* [What the exercise asks]:
Answer from the Polanski review:
1. Which two films does it give as examples of Polanski keeping his focus tightly on the real?
2. In what year was Knife In The Water released, and what is its original-language title?
3. For which award and at which ceremony was that film a nominee?

* [Supplied text]:
Copyright © by Dan Schneider, 6/24/07

 

  Roman Polanski is at his best as a filmmaker when he focuses on the realist and small moments of horror in a human life. When he goes a bit overboard, and into the grotesque or surreal, such as in The Fearless Vampire Killers, or: Pardon Me, But Your Teeth Are In My Neck, Rosemary’s Baby, or Chinatown, his films tend to lose their way, even if still good. When his focus remains tightly on the real, such as in Repulsion or The Pianist, his films are amongst the best on screen. His very first feature film, 1962’s Knife In The Water (Nóz W Wodzie), is more in line with the latter films, and as such, is one of the best debut films in cinema history, and was even a nominee for Best Foreign Language Film at the 1963 Academy Awards, where it lost to Federico Fellini’s .

* [Given information]:
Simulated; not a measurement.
{"formula": "Co2Pt", "space_group": "Immm", "property": "optical response and colour of a metal", "method": {"name": "r²SCAN", "program": "dft", "known_error": "In our tests on 21 metals, its reflectance near 633 nm missed the measured one by 4 percentage points in the median, but by 19 to 28 in copper, TiN and AuAl₂, and in an earlier test by 38 in VN."}, "notes": ["The spectrum is that of independent particles, without local fields or spin–orbit coupling. The free electrons' damping isn't calculated, but taken as 0.1 eV. The transitions between bands are smeared by 0.1 eV, and their lifetimes, which would smooth peaks and dips, are left out.", "A reflectance is a flat surface's at normal incidence, and the colour is that of its mirror reflection in daylight. They and ε are means over polarisations. The film is free-standing and has that mean ε, and the sunlight is AM1.5G. The sphere is far smaller than the wavelength, and a value for a range is a mean over photon energy.", "These are the figures of the magnetic order that is given, and can change much with that order. The plasma energy and colour can be far off if the moments are false.", "The lowest plasmon is taken as the first energy at which ε₁ rises through zero with an ε₂ under 2, or under 5 if that zero is sharp.", "The remaining notes are on the crystal's structure and ground state.", "r²SCAN puts the magnetic metals Cr, Fe and Co too low in energy beside many of their compounds, so one that has been made can seem unstable, most of all where that element is among its competing phases.", "r²SCAN can give a metal moments that are too large, or that the real one lacks, and can choose the wrong order."], "values": {"unscreened_plasma_energy_of_free_electrons_eV": 6.61, "least_unscreened_plasma_energy_over_polarisations_eV": 6.2, "polarisation_of_plasmon_and_onset": "along a", "lowest_plasmon_eV": null, "interband_onset_eV": null, "reflectance_percent": {"450 nm": 62, "550 nm": 65, "633 nm": 63, "650 nm": 65}, "permittivity_at_633_nm": {"ε1": -8.3, "ε2": 23}, "interband_ε2": {"0.5 eV": 79, "0.75 eV": 61, "1 eV": 50, "1.25 eV": 33, "1.5 eV": 29, "2 eV": 23, "3 eV": 15, "5 eV": 5.9}, "plasmonic_quality_−ε1/ε2_at_633_nm": 0.36, "colour_CIELAB": {"L*": 84, "a*": -2, "b*": 1, "C*": 3}, "sunlight_absorbed_by_an_opaque_piece_percent": 29, "daylight_through_a_10_nm_film_percent": 17, "width_of_hyperbolic_range_eV": 0.0, "absorption_of_a_small_sphere_in_water_um2_per_um3": {"400 to 700 nm": 12, "700 to 1350 nm": 3.3}, "mean_interband_ε2_from_800_to_2500_nm": 48}, "structure": {"cell": {"a": 2.642, "b": 3.575, "c": 7.951}, "sites": [["Co", "4i", 0, 0, 0.3245], ["Pt", "2a", 0, 0, 0]], "relaxed_in": "r²SCAN", "starting_structure": "a calculated one from the Alexandria database"}, "ground_state": {"method": "r²SCAN", "program": "dft", "energy_above_hull_meV_per_atom": 71, "magnetic_order": "ferromagnetic"}, "notes_on_the_results": {"notes": ["The free electrons' plasma energy is 6.61 eV (7.1 along a, 6.2 along b and 6.5 along c). The plasmon is given for light polarised along a, where the crystal conducts best. That polarisation's ε₁ first rises through zero at 9.56 eV, but with an ε₂ of 2.7 that is too damped to count as a plasmon. With such a loss a zero counts only if its width is under a fifth of its energy, and this one's width is 3.82 eV. That polarisation has no plasmon up to 24 eV.", "For light polarised along a, the ε₂ of the transitions between bands is already over 1 at 0.3 eV, the lowest energy that is looked at, so no onset is given.", "The absorption of a small sphere of it in water has no strong, clear peak between 0.5 and 5 eV, but rises to 89 μm² per μm³ by 5 eV. The sphere's plasmon needs ε₁ near −3.5 and a small ε₂.", "From 7.43 eV to 8 eV, the highest that is looked at, ε₁ is negative for one polarisation and positive for another. But to count as hyperbolic it has to be larger in size than ε₂ in both, and no such range is 0.05 eV wide. Within that stretch it comes nearest at 7.97 eV, where ε is −0.46 + 3.8i along a, 0.48 + 4.0i along b and 0.41 + 3.9i along c.", "The remaining notes are on the crystal's structure and ground state.", "Another structure of this formula, one from Alexandria in space group Pnma, lies 31 meV per atom below the crystal."]}, "run_times": {"this_property": ["r²SCAN single point with independent-particle optics (3 atoms, 6,000 k-points, 58 bands, k·p interpolation between the k-points, spin-polarised): 79 s on 16 vCPUs (Intel Xeon)."]}}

* [Task result]:
1. Repulsion and The Pianist.
2. 1962; Nóz W Wodzie.
3. Best Foreign Language Film, at the 1963 Academy Awards.